From the relations above, we can write v₂ = v₁(A₁/A₂). We then have (1/2)ρ([v₁(A₁/A₂)]² - v₁²) = ρ_mgh - ρgh, or (1/2)ρv₁²[(A₁/A₂)² - 1] = (ρ_m - ρ)gh. This can be rearranged to v₁² = [2(ρ_m - ρ)ghA₂²]/[ρ(A₁² - A₂²)], which gives

v₁ = A₂√([2(ρ_m - ρ)gh]/[ρ(A₁² - A₂²)]).

Here, v₁ is the speed of the air at the entrance of the tube (in the large-diameter section). The volume flow rate at the entrance then, as noted above, is V = v₁A₁.

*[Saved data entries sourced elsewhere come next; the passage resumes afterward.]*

O 9.011 7.104 10.36
O 7.605 2.534 10.503
O 2.728 4.054 10.619
Al 0.226 0.58 10.739
O 4.096 6.629 10.674
Al 0.954 4.024 10.781
O 1.936 10.629 10.955
O 7.274 5.504 11.122
Al 5.875 6.843 11.183
O 9.971 9.604 11.252
Al 4.009 4.947 11.604
Al 8.886 5.937 11.678
Al 5.949 10.131 11.664
O 10.069 4.565 11.962
Al 8.055 1.76 12.051
Al 1.97 7.282 12.093
O 9.815 1.395 12.195
O 6.341 8.407 12.171
O 7.283 0.273 12.447
O 2.459 5.655 12.58
O 5.225 5.942 12.609
O 4.458 10.562 12.564
O 0.248 7.469 12.699
Al 2.566 10.363 12.725
O 4.477 3.551 12.786
Al 10.046 9.168 12.906
O 2.727 8.522 13.072
O 7.51 2.968 13.177
O 2.286 1.433 13.314
O 8.639 5.98 13.477
O 0.862 10.231 13.542
Al 0.428 1.229 13.679
Al 3.448 2.593 13.828
Al 5.949 3.256 13.816
Al 9.767 4.43 13.796
Al 7.037 8.551 13.819
O 8.792 8.677 14.05
Al 5.046 0.103 14.279
Al 2.287 5.392 14.328
Al 5.113 6.151 14.302
O 0.311 2.938 14.375
O 4.962 1.86 14.55
Al 9.933 7.089 14.468
O 0.567 5.571 14.569
H 1.268 3.279 14.699
O 6.517 7.13 14.708
O 2.6 3.754 14.825
O 6.51 9.991 14.79
O 9.413 0.936 14.888
O 6.01 4.7 14.896
O 3.499 6.601 14.894
Al 7.601 5.61 14.963
Al 2.82 8.371 15.016
O 3.622 9.977 14.997
O 8.63 4.154 15.194
O 0.937 8.088 15.226
Al 8.043 0.038 15.521
Al 9.105 2.542 15.721
O 8.81 6.648 15.978
O 7.478 1.675 16.12
H 0.842 8.177 16.182
H 1.799 1.625 16.381
H 1.089 10.658 16.353
H 3.387 10.636 16.461
H 9.266 6.045 16.663
H 6.958 1.822 16.916
H 7.643 7.467 16.92
O 2.835 8.302 16.862
C 1.662 0.712 16.963
O 8.518 9.919 17.006
H 1.414 4.686 17.111
O 9.893 2.721 17.244
H 1.227 6.439 17.243
H 3.857 2.138 17.281
N 3.002 0.221 17.383
H 7.206 4.222 17.354
Cl 6.585 7.813 17.662
H 1.049 0.95 17.827
C 1.055 5.49 17.756
C 3.763 1.325 18.006
N 9.997 5.293 18.063
Si 2.781 9.224 18.146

One can arrive at the Bernoulli equation in one of at least two ways. It arises from a formal mathematical treatment of the equations of motion for a fluid, which are similar to those for electrodynamics. Since it is essentially a statement of the conservation of energy, one can also derive it by means of the work-energy theorem. We can envision fluid flowing through a tube with an entrance having a particular cross-sectional area, A₁, and an exit at a different height, with an area A₂. If we consider a particular volume of fluid at the entrance and at the exit, these correspond to a length l₁ at the entrance and l₂ at the exit. If we call the entrance pressure p₁, the exit pressure p₂, and the entrance and exit heights y₁ and y₂, respectively, we can calculate the total work done on the fluid (by the sum of pressure and gravitational forces) as p₁A₁l₁ - p₂A₂l₂ - mg(y₂ - y₁). The product of area and length is volume, which we can also write as m/ρ, so this becomes (p₁ - p₂)(m/ρ) - mg(y₂ - y₁). By the work-energy theorem, this work must equal the kinetic energy change for the volume element, which we can express as (1/2)mv₂² - (1/2)mv₁². Equating these gives:

(p₁ - p₂)(m/ρ) - mg(y₂ - y₁) = (1/2)mv₂² - (1/2)mv₁²

which we can rearrange as p₁ + (1/2)ρv₁² + ρgy₁ = p₂ + (1/2)ρv₂² + ρgy₂. Since the subscripts can refer to any two points along the tube, we can drop them and replace the right side of this equation with a constant to give the Bernoulli equation as stated above.

References:

1) Sears, Francis Weston and Zemansky, Mark W. College Physics, Third Edition (Reading, Massachusetts: Addison-Wesley Publishing Company, 1960) p. 271.
2) Feynman, Richard P., Leighton, Robert B. and Sands, Matthew. The Feynman Lectures on Physics, Volume II, Mainly Electromagnetism and Matter (Reading, Massachusetts: Addison-Wesley Publishing Company, 1963) 40-2 to 40-9.
3) Resnick, Robert and Halliday, David. Physics, Part One, Third Edition (New York: John Wiley and Sons, 1977), pp. 386-392.